Mechanism of simultaneous increase of strength and ductility with grain refinement in Si-added high-Mn austenitic steel

We systematically investigated the effect of grain refinement on mechanical properties and fracture behavior of Si-added high-Mn austenitic steel. A 22Mn-0.6C–3Si steel (wt. %) with single-phase FCC structure was investigated in the present study. By applying high pressure torsion (HPT) and subsequent annealing process, specimens with fully recrystallized microstructures having various mean grain sizes ranging from 0.9 μm to 113 μm were obtained. The present steel exhibited a unique mechanical behavior that both strength and ductility simultaneously improved with grain refinement. Coarse-grained (dmean = 113 μm) and medium-grained (dmean = 13 μm) specimens fractured before reaching the plastic instability condition, whereas ultrafine-grained specimen (dmean = 0.9 μm) fractured after satisfying the plastic instability condition. Deformation microstructures of tensile-fractured specimens were investigated by using EBSD phase map. Obtained results revealed that the fraction of deformation induced ε-martensite significantly decreased with the grain refinement. At the same time, fracture surfaces of the different grain-sized specimens showed that the fraction of the fracture surfaces having step-like ridge pattern decreased with the grain refinement.

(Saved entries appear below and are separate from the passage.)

DFT results

Within LC-ωPBE-D3(BJ)/SMD//B3LYP-D4, the aqueous cleavage of the Si-O bond of Si(OH)2-O in the ring Si(OH)2O(SiH2O) (a cluster model of strained SiO2) by HF with H3O⁺ (associative mechanism, 3 additional explicit waters, preformed etchant complex at 1 mol/L) (remark: this method missed its lab check) is found to have a Gibbs free energy barrier at 25 °C (largest rise from the reactants or any preceding minimum) of 38.6 kJ mol⁻¹ and a log10 of the per-bond transition state theory rate in s⁻¹ at 25 °C with 1 M preformed etchant complex of 6.0. the reaction CdI2(cr) = CdI2(g) (layered structure, space group P-3m1, 1 formula unit per primitive cell) was studied in rev-vdW-DF2 (remark: this method missed its lab check on differences between like compounds; this functional's sublimation energies depend on the pseudopotentials), where its static sublimation energy without vibrational contributions equals 137.5 kJ mol⁻¹ and its ΔH_subl at T = 298 K equals 133.9 kJ mol⁻¹. SiI3N(C(CH3)(NCH3))(CH3)* → Me-amd* + SiI3* on the Si-terminated CoSi2(111) surface (Me-amd: N,N'-dimethylacetamidinate) was studied in harmonic transition-state theory on optB88-vdW//rev-vdW-DF2 (remark: the same calculation in rev-vdW-DF2 missed its lab check on barriers; only an estimate, as no saddle converged), where its log10 of the backward rate constant in site⁻¹ s⁻¹ at 300 °C and unit coverages equals -5.3 and its common logarithm of the reaction probability per molecule striking the surface from the gas at 300 °C equals -5.5. The initial uptake of AlCl3 with no inhibitor on Cu(111) (clean) vs. a-SiO2 (4.1 OH nm⁻²) (precursor partial pressure 10 Pa) was studied in transition-state theory on r2SCAN+rVV10 (no better than guessing on published processes) (remark: this method missed its lab check on sticking probabilities; first steps on ideal surfaces, not a film's selectivity; one patch of a glass that a learned potential made; the limits are for a further step that takes 1 s or no time; the reference surface relaxed to a lower form; the slab has a lower form; this approach missed its lab check on selectivity; uptake on Cu(111) may be too high; uptake on SiO2 may be too high), where its lower bound on the base-10 logarithm of the uptake rate on Cu(111) relative to SiO2 at 250 °C equals -1.7, its lower bound on the base-10 logarithm of the uptake rate on Cu(111) relative to SiO2 at 350 °C equals -3.9, its maximum log10 ratio of uptake rates, Cu(111) over SiO2, at 250 °C (upper bound) equals 0.0 and its maximum log10 ratio of uptake rates, Cu(111) over SiO2, at 350 °C (upper bound) equals 0.0. LaAuBi2 (P4/nmm) (r2SCAN structure) was studied in LAK + Boltzmann transport with a constant mean free path (remark: the same calculation in r2SCAN missed its lab check; without dispersion, so weakly bound layers or chains may lie too far apart; may not be converged; so anisotropic that a polycrystal's value can lie far from the mean), where its ordinary low-field Hall coefficient R_H for B ∥ a at 295 K (negative for electrons) equals -1.37 ×10⁻¹⁰ m³/C, its ordinary Hall coefficient R_0 in the low-field limit (T = 295 K, H ∥ c, negative for electrons) equals -0.568 ×10⁻¹⁰ m³/C and its direction-averaged ordinary low-field Hall coefficient R_H at 295 K (negative for electrons) equals -1.10 ×10⁻¹⁰ m³/C. the gas-phase insertion reaction of SiF2 with Al(CH3)2Cl giving Al(SiF2CH3)(CH3)Cl was studied in PBE0-D3(BJ)//ωB97X-D3(BJ), where its heat of reaction ΔH at 298 K equals -145.9 kJ mol⁻¹. a free-standing (111) film of 5 cation layers cut from polar orthorhombic (Pca21) ZrO2 (polar axis c, bare) was studied in r2SCAN+rVV10 (remark: not checked against measurements; the k-mesh can miss a band edge), where its ionisation energy of the positively polarised face equals 5.73 eV, its IP (P⁻ surface) equals 7.17 eV, its P+ surface electron affinity equals 2.84 eV, its EA of the negatively polarized surface equals 4.28 eV and its theoretical E_g (counting any surface states) equals 2.89 eV. tetragonal (P42/nmc) Hf0.25Zr0.75O2 with Y on 12.5% of the cation sites and compensating vacancies on 3.12% of the O sites (stress-free, one quasi-random Zr21Hf7Y4O62 cell) was studied in HSE06 (remark: not checked against measurements; the tetragonal cell is distorted, and is tetragonal only on average), where its tr(ε_∞)/3 equals 4.52. Within transition-state theory with Eckart tunneling on ωB97M-V//ωB97X-D3(BJ), the silyl-transfer reaction Rh(CH2CHCH2)(CO)2 + Si2H6 → Rh(SiH3)(CO)2 + SiH3CH2CHCH2 in the gas phase (remark: not checked against measurements) is found to have a log10 of the high-pressure-limit rate constant (cm³ molecule⁻¹ s⁻¹) at 100 °C of -19.4, a log10 of the high-pressure-limit rate constant (cm³ molecule⁻¹ s⁻¹) at 200 °C of -18.5, a log10 of the high-pressure-limit rate constant (cm³ molecule⁻¹ s⁻¹) at 300 °C of -17.8 and a log10 of the high-pressure-limit rate constant (cm³ molecule⁻¹ s⁻¹) at 400 °C of -17.4. (cyclopentadienyl)tris(dimethylamido)hafnium adsorbed on clean ruthenium (0001) surface (slab cell with a surface area of 1.01 nm²) was studied in transition-state theory on rev-vdW-DF2//r2SCAN+rVV10 (remark: this method missed its lab check on desorption; crowded by its periodic images), where its Arrhenius E_a for molecular desorption at 250 °C equals 2.73 eV, its log10 of the molecular desorption rate constant in s⁻¹ at 150 °C equals -8.7, its log10 of the molecular desorption rate constant in s⁻¹ at 250 °C equals -2.4, its log10 of the molecular desorption rate constant in s⁻¹ at 350 °C equals 1.8 and its log10 of the molecular desorption rate constant in s⁻¹ at 450 °C equals 4.8. Within r2SCAN+SOC + Boltzmann transport with a constant mean free path, PuNi3-type YIr3 (after r2SCAN structural relaxation) (remark: the same calculation in r2SCAN missed its lab check) is found to have an ordinary low-field Hall coefficient R_H for B ∥ a at 295 K (negative for electrons) of 1.47 ×10⁻¹⁰ m³/C, an ordinary Hall coefficient R_0 in the low-field limit (T = 295 K, H ∥ c, negative for electrons) of 2.42 ×10⁻¹⁰ m³/C and a direction-averaged ordinary low-field Hall coefficient R_H at 295 K (negative for electrons) of 1.79 ×10⁻¹⁰ m³/C. A C atom (in C12H33HfN4; bonded to 2 H, N and C; C-N 1.46 Å, C-C 1.53 Å; one of 3 alike) of reacted Hf(NEtMe)4 (turned into C12H33HfN4 (with H from the slab, on O)) on amorphous SiO2 with 4.1 OH per nm² (coverage 0.69 per nm²) was studied in HSE06 ΔSCF on r2SCAN+rVV10 geometries (remark: its lab check passed, but had no case like this; one small patch, and a learned potential made the glass; the surface is metastable, as it has a lower form; other products may be lower), where its C 1s binding energy (referenced to the vacuum level of the adsorbate-free surface, calibrated to one measured line) equals 290.22 eV. Within ωB97M(2)//PBE0-D3(BJ), the gas-phase reaction TaCl4(NiPr2) → TaCl4(NHiPr) + propene (remark: not checked against measurements) is found to have a ΔH‡ (298 K), one step of 192.0 kJ mol⁻¹. Within HSE06, an O atom (bonded to 2 Hf at 1.91 to 1.99 Å with an angle of 158°; 2.6 Å from the defect's centre; 0.6 Å into the monoclinic HfO2 from the interface) at an O vacancy with added 2 H (charge -2; 1.2 Å into the monoclinic HfO2 from the interface) in a stack of monoclinic HfO2(001) film on an amorphous SiO2 substrate (remark: one small model of the interface) is found to have a ground-state intrinsic atomic orbital charge q_IAO of O of -0.70 e. V_O in TiN(001)/m-HfO2(010)/TiN(001) with 3.7 additional O/nm² (in monoclinic HfO2, 10.0 Å from the outermost electrode layer at interface 1, site with 3 Hf nearest neighbours, areal density 9.4×10¹³ cm⁻²) was studied in LAK (remark: one site in one model; another charge is nearly as low), where its charge state adopted at the electrode's Fermi energy equals 1 e and its number of electrons the electrode gains from the defect, from Bader analysis equals 0.58. Within r2SCAN ΔSCF, Sb on Ga's site in InGaZnO4 (P2/m) (Ga and Zn ordered in rows, charge +2, atom: O with 1 Ga at 1.95 Å, 1 Sb at 2.05 Å and 2 Zn at 2.10 Å, 2.1 Å from the defect) (remark: such values missed their lab check) is found to have a ΔE_B(O 1s) relative to the same site in the perfect lattice of 1.75 eV, an O 1s core-level binding energy shift relative to the average over O sites in the perfect crystal of 1.83 eV, an initial-state component of the oxygen 1s XPS chemical shift, referenced to the same crystallographic site in the defect-free host of 1.91 eV and a final-state contribution to the O 1s core-level shift relative to the same site in the perfect crystal of -0.16 eV. nitrogen substituting for oxygen in amorphous indium gallium zinc oxide (In:Ga:Zn = 1:1:2) (substitution at O sites coordinated to 2 In and 2 Zn, mean of 3 sites) was studied in HSE06 (remark: a learned potential made the glass; not checked against measurements, and a related check on crystals missed), where its reaction energy E_r for occupying the vacant O site from ½N2 (charge state going from +2 to -1, electron chemical potential at the CBM, negative if downhill) equals -0.49 eV. CF3COOH(ads) on freestanding ML-MoS2 (molecular adsorption, coverage 0.72 nm⁻²) was studied in r2SCAN+rVV10 (remark: not checked against measurements), where its 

At the r2SCAN+rVV10 level, a freestanding Hf₀.₅Zr₀.₅O₂ membrane with (001) faces and 6 cation layers, derived from the tetragonal P42/nmc polymorph (Miller indices referred to a 3.6 × 3.6 × 5.2 Å cell, alternating Hf and Zr planes, 2 O each replaced by 2 F per surface per 26 Å² cell) (remark: not checked against measurements) shows an energy of the parent bulk crystal relative to the bulk monoclinic (P21/c) phase of 94.5 meV per cation. At the PBEsol on r2SCAN+rVV10 geometries level, a free-standing (110) film of 5 cation layers cut from polar orthorhombic (Pmn21) HfO2 (indexed on a 3.4 × 5.1 × 3.8 Å cell, in-plane lattice relaxed, with areas as cut, bare) (remark: not checked against measurements) shows an energy of the parent bulk crystal relative to the bulk monoclinic (P21/c) phase of 115.1 meV per cation.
Computed values

According to revTPSS, beta-brass (CuZn) in Pm-3m has a longitudinal acoustic velocity (v$_L$) of 4.79 km s⁻¹, a transverse acoustic velocity of 2.19 km s⁻¹ and a T$_D$ of 281 K. Experiment gives CuZn (Pm-3m) a Debye temperature of 288 K (from elastic constants, low-temperature elastic constants).

At the SCAN level, α-Zn3P2 in P42/nmc shows a longitudinal acoustic velocity (v$_L$) of 5.24 km s⁻¹, a transverse acoustic velocity of 2.88 km s⁻¹ and a T$_D$ of 363 K. In experiments on it, the longitudinal speed of sound is 5290 m/s (polycrystal, ultrasonic), the transverse speed of sound is 2501 m/s, or 2.501 km/s (polycrystal, ultrasonic) and the Debye temperature is 369 K (tetragonal, 160 K).

At the r²SCAN+U level, rock-salt VO in Fm-3m, #225 shows a longitudinal acoustic velocity (v$_L$) of 7.59 km s⁻¹, a transverse acoustic velocity of 4.35 km s⁻¹ and a T$_D$ of 648 K. When VO (Fm-3m) is measured, the Debye temperature is 614 K.

At the rVV10 level, LaNiC$_2$ (lanthanum nickel carbide) in Amm2, #38 shows a longitudinal acoustic velocity (v$_L$) of 5.93 km s⁻¹, a transverse acoustic velocity of 3.38 km s⁻¹ and a T$_D$ of 457 K. In experiments on it, the Debye temperature is 450 K (orthorhombic Amm2, ceramic, calorimetric, specific heat).

According to optB86b-vdW, PbTaSe$_2$ (lead tantalum selenide) in P-6m2, #187 has a longitudinal acoustic velocity (v$_L$) of 3.17 km s⁻¹, a transverse acoustic velocity of 1.52 km s⁻¹ and a T$_D$ of 151 K. When it is measured, the Debye temperature is 144 K (single crystal, calorimetric, low-temperature heat capacity).

According to revPBE+D3, CaBi$_2$ intermetallic in Cmcm, #63 has a longitudinal acoustic velocity (v$_L$) of 2.98 km s⁻¹, a transverse acoustic velocity of 1.66 km s⁻¹ and a T$_D$ of 177 K. Measurements on it find a Debye temperature of 157 K (orthorhombic ZrSi2 type, single crystal, calorimetric, low-temperature specific heat in 500 Oe).

According to r²SCAN+rVV10, tetragonal SrMoO$_4$ has a longitudinal acoustic velocity (v$_L$) of 5.17 km s⁻¹, a transverse acoustic velocity of 2.80 km s⁻¹ and a T$_D$ of 380 K. As measured, it has a longitudinal speed of sound of 5.106 km/s (298 K, Hill average from single-crystal elastic constants, ultrasonic pulse), a transverse speed of sound of 2.83 km/s (298 K, Hill average from single-crystal elastic constants, ultrasonic pulse) and a Debye temperature of 252 K (scheelite, from elastic constants).

According to SCAN, spinel CuRh$_2$S$_4$ in Fd-3m, #227 has a longitudinal acoustic velocity (v$_L$) of 5.51 km s⁻¹, a transverse acoustic velocity of 2.55 km s⁻¹ and a T$_D$ of 334 K.

According to revPBE, Rh in Fm-3m, #225 has a longitudinal acoustic velocity (v$_L$) of 6.05 km s⁻¹, a transverse acoustic velocity of 3.49 km s⁻¹ and a T$_D$ of 474 K. Experimentally, it has a longitudinal speed of sound of 6190 m/s (fcc, 293 K), a transverse speed of sound of 3470 m/s and a Debye temperature of 500 K (fcc, calorimetric, low-temperature limit).

According to optB88-vdW, LuNiC$_2$ (lutetium nickel carbide) in Amm2, #38 has a longitudinal acoustic velocity (v$_L$) of 5.72 km s⁻¹, a transverse acoustic velocity of 3.29 km s⁻¹ and a T$_D$ of 477 K. Experimentally, LuNiC2 (monoclinic CDW superstructure, Cm) has a Debye temperature of 500 K (single crystal, calorimetric, low temperature specific heat).

At the revPBE+D3 level, CsSCN in Pnma, #62 shows a longitudinal acoustic velocity (v$_L$) of 2.29 km s⁻¹, a transverse acoustic velocity of 1.09 km s⁻¹ and a T$_D$ of 115 K. In experiments on it, the Debye temperature is 132 K (from elastic constants, from room-temperature ultrasonic elastic constants).

According to revTPSS, LaTe$_3$ (lanthanum telluride) in Cmcm, #63 has a longitudinal acoustic velocity (v$_L$) of 3.04 km s⁻¹, a transverse acoustic velocity of 1.80 km s⁻¹ and a T$_D$ of 177 K. As measured, it has a Debye temperature of 180.4 K (single crystal, calorimetric, relaxation calorimetry).

According to revPBE, rock-salt KI has a longitudinal acoustic velocity (v$_L$) of 2.32 km s⁻¹, a transverse acoustic velocity of 1.33 km s⁻¹ and a T$_D$ of 118 K. Measurements on it find a longitudinal speed of sound of 2.536 km/s (rock salt, single crystal, 295 K, Hill average of single-crystal constants, ultrasonic pulse), a transverse speed of sound of 1.387 km/s (rock salt, single crystal, 298 K, Hill average of single-crystal constants, ultrasonic pulse) and a Debye temperature of 132 K (rocksalt, calorimetric, low-temperature limit).

At the BLYP level, chalcopyrite CuInTe$_2$ shows a longitudinal acoustic velocity (v$_L$) of 3.30 km s⁻¹, a transverse acoustic velocity of 1.84 km s⁻¹ and a T$_D$ of 187 K. In the lab, CuInTe2 (I-42d) shows a longitudinal speed of sound of 3.516 km/s (polycrystal, 295 K, ultrasonic pulse-echo), a transverse speed of sound of 1.853 km/s (polycrystal, 295 K, ultrasonic pulse-echo) and a Debye temperature of 195 K (chalcopyrite, calorimetric, 0 K value, low-temperature specific heat).

According to revTPSS, V$_2$AlC MAX phase in P6$_3$/mmc, #194 has a longitudinal acoustic velocity (v$_L$) of 8.64 km s⁻¹, a transverse acoustic velocity of 5.31 km s⁻¹ and a T$_D$ of 766 K. Measurements on it find a longitudinal speed of sound of 7.989 km/s (polycrystal, ultrasonic speeds of sound), a transverse speed of sound of 4.913 km/s (polycrystal, ultrasonic speeds of sound) and a Debye temperature of 681 K (211 MAX phase, calorimetric).

According to LDA, rock-salt ZrC in Fm-3m has a longitudinal acoustic velocity (v$_L$) of 8.39 km s⁻¹, a transverse acoustic velocity of 5.07 km s⁻¹ and a T$_D$ of 718 K. In experiments on ZrC (Fm-3m), the longitudinal speed of sound is 8.24 km/s (298 K) and the Debye temperature is 587 K (diffraction).

At the rev-vdW-DF2 level, zinc-blende InP in F-43m shows a longitudinal acoustic velocity (v$_L$) of 4.69 km s⁻¹, a transverse acoustic velocity of 2.56 km s⁻¹ and a T$_D$ of 284 K. In the lab, it shows a longitudinal speed of sound of 5.13 km/s, a transverse speed of sound of 3.1 km/s and a Debye temperature of 321 K (zincblende, 0 K).

At the PBEsol level, hcp Dy in P63/mmc shows a longitudinal acoustic velocity (v$_L$) of 2.93 km s⁻¹, a transverse acoustic velocity of 1.70 km s⁻¹ and a T$_D$ of 181 K. When Dy (P63/mmc) is measured, the longitudinal speed of sound is 3.07 km/s, the transverse speed of sound is 1.78 km/s and the Debye temperature is 180 K (polycrystal, from elastic constants, sound velocity).

According to PBE+D3, A15 V$_3$Ir has a longitudinal acoustic velocity (v$_L$) of 6.35 km s⁻¹, a transverse acoustic velocity of 3.51 km s⁻¹ and a T$_D$ of 491 K. In experiments on V3Ir (Pm-3n), the Debye temperature is 460 K (A15).

According to LAK, MgAl$_2$O$_4$ spinel has a longitudinal acoustic velocity (v$_L$) of 9.94 km s⁻¹, a transverse acoustic velocity of 5.60 km s⁻¹ and a T$_D$ of 863 K. In experiments on MgAl2O4 (Fd-3m), the longitudinal speed of sound is 9.714 km/s (spinel, single crystal, 298 K, Hill average from single-crystal elastic constants, ultrasonic pulse), the transverse speed of sound is 5.49 km/s (spinel, 298 K, zero-pressure intercept of fit to high-pressure data, sideband fluorescence) and the Debye temperature is 863 K (298 K, from elastic constants).

According to r²SCAN+D4, body-centered cubic V has a longitudinal acoustic velocity (v$_L$) of 6.07 km s⁻¹, a transverse acoustic velocity of 2.15 km s⁻¹ and a T$_D$ of 295 K. Measurements on it find a longitudinal speed of sound of 6000 m/s (bcc), a transverse speed of sound of 2.77 km/s and a Debye temperature of 390 K.

According to optB86b-vdW, matlockite-type BaClF has a longitudinal acoustic velocity (v$_L$) of 4.04 km s⁻¹, a transverse acoustic velocity of 2.13 km s⁻¹ and a T$_D$ of 249 K.

At the revTPSS level, CuFeS$_2$ (copper iron sulfide) in I-42d, #122 shows a longitudinal acoustic velocity (v$_L$) of 4.93 km s⁻¹, a transverse acoustic velocity of 2.14 km s⁻¹ and a T$_D$ of 276 K. In the lab, CuFeS2 (I-42d) shows a longitudinal speed of sound of 4.72 km/s (tetragonal chalcopyrite, ceramic, 300 K, ultrasonic 5 MHz transducer), a transverse speed of sound of 2.536 km/s (tetragonal chalcopyrite, ceramic, 300 K, ultrasonic 5 MHz transducer) and a Debye temperature of 319 K (tetragonal chalcopyrite, ceramic, 300 K, from elastic constants, derived from ultrasonic sound velocities).

According to r²SCAN+D4, rock-salt RbBr in Fm-3m, #225 has a longitudinal acoustic velocity (v$_L$) of 2.69 km s⁻¹, a transverse acoustic velocity of 1.47 km s⁻¹ and a T$_D$ of 134 K. Experiment gives RbBr (Fm-3m) a longitudinal speed of sound of 2.587 km/s (NaCl structure, polycrystal, derived from elastic constants and density, VRH average), a transverse speed of sound of 1.387 km/s (rock salt, single crystal, 295 K, Hill average of single-crystal constants, ultrasonic pulse) and a Debye temperature of 130 K (298 K, from elastic constants).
## MoSnS4, freestanding sheet, same cell size and shape as ZrSnS4
DFT (r2SCAN) results
remark: doubtful
density of states within about 0.2 eV of the Fermi level: 0.369 states/eV per atom

## La4C2N5 in C2/m
DFT (PBEsol) results
mean distance from the C site to its 2 nearest neighbours: 1.420 Å

## gallium phosphide in P6_3mc, same cell size and shape as GaAs
PET-MAD-S 1.6+D3(BJ) (machine-learned potential) results
elastic constant C44: 39.00 GPa
Poisson's ratio (Hill average): 0.146
longitudinal speed of sound in a polycrystal: 5.441 km/s
transverse speed of sound in a polycrystal: 3.502 km/s
elastic Debye temperature: 405.8 K
experiment: unstrained GaP (F-43m): longitudinal speed of sound 6.32 km/s (298 K), transverse speed of sound 3.75 km/s; unstrained GaP (sphalerite, F-43m): Debye temperature 446 K; unstrained GaP (zincblende, F-43m): Poisson's ratio 0.307

## ordered Si0.5Ge0.25Sn0.25 in P3m1, +1.6% equibiaxial strain in (11-20)
DFT (PBEsol) results
density of states within about 0.2 eV of the Fermi level: 0.216 states/eV per atom
energy relative to the unstrained cell: 4.233 meV/atom
mean in-plane stress, positive in tension: 1.855 GPa

## TaNbN2 in P3m1, +1% uniaxial strain along [11-20]
AM05 results
density of states within about 0.4 eV of the Fermi level: 0.196 states/eV per atom

## Ca3La3Sn2 in Pmmm
DFT (PBE) results
density of states within about 0.2 eV of the Fermi level: 0.998 states/eV per atom

## Eu3Ni6Al2 in Im-3m
PBE+U results
formation energy: -0.26 eV per atom

## Al3AsSb2 in P3m1
DFT (PBE) results
formation energy: -0.24 eV per atom

## RuRh in R-3m, -1.5% equibiaxial strain in (11-20)
revTPSS results
remark: doubtful
energy relative to the unstrained cell: 14.33 meV/atom

## Ta3AlC2 in P63/mmc, +1% uniaxial strain along [1-100]
DFT (PBE) results
density of states within about 0.4 eV of the Fermi level: 0.216 states/eV per atom
energy relative to the unstrained cell: 1.643 meV/atom
uniaxial stress, positive in tension: 3.791 GPa

## SnSi5Ge6 in P3m1
GFN1-xTB (tight binding) results
lowest optical phonon at the zone centre (negative if imaginary): 30.53 cm⁻¹

## GdO in R3m
MACE-MPA-0 (machine-learned potential) results
volume: 19.3 Å³ per atom

## CaCdPF in P4/nmm
rVV10 results
shear modulus (Hill average): 24.16 GPa
Young's modulus (Hill average): 63.78 GPa
elastic constant C11: 123.3 GPa
elastic constant C12: 27.78 GPa
elastic constant C13: 39.46 GPa

## Ag5FCl4 in I4/mmm, +1% biaxial strain in the (100) plane
DFT (PBEsol) results
lattice constant c: 5.252 Å
density: 5.663 g/cm³
mean distance to the nearest neighbour: 2.504 Å
shortest distance from F to its first shell of neighbours: 2.404 Å
longest distance from F to its first shell of neighbours: 2.626 Å
strain normal to the (100) plane: -1.543 %

## ordered Ga0.6Al0.4Sb in R3m
PET-OMat-S (machine-learned potential) results
lowest optical phonon at the zone centre (negative if imaginary): 33.13 cm⁻¹

## AuBr in P42/ncm, -1.5% uniaxial strain along [100]
PBE+D3(BJ) results
volume: 27.2 Å³ per atom
experiment: unstrained AuBr (P42/ncm): volume 28.02 Å³/atom (diffraction)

Calculated properties

Within r2SCAN, Mn2Na4P2O (#107) is found to have a crystallographic density D_x of 2.94 g/cm³, a formation energy ΔE_cp relative to the most competing phases of 128 meV atom⁻¹ and an energy of cohesion of 3.08 eV per atom.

Micro-cracks were observed to characterize a crack initiation site, and it was found that micro-cracks formed and propagated along the prior austenite grain boundaries where ε-martensite impinged. By applying the fracture surface topography analysis (FRASTA) to the tensile-fractured specimens, it was revealed that the crack initiated from the step-like ridge pattern, where each step was considered to be ε-martensite plate. The results consistently suggested that the step-like ridge pattern was grain boundary fracture surface related to ε-martensite, and grain refinement suppressed the ε-martensitic transformation and avoid the fracture before reaching the plastic instability condition, leading to the enhanced ductility as well as the high strength.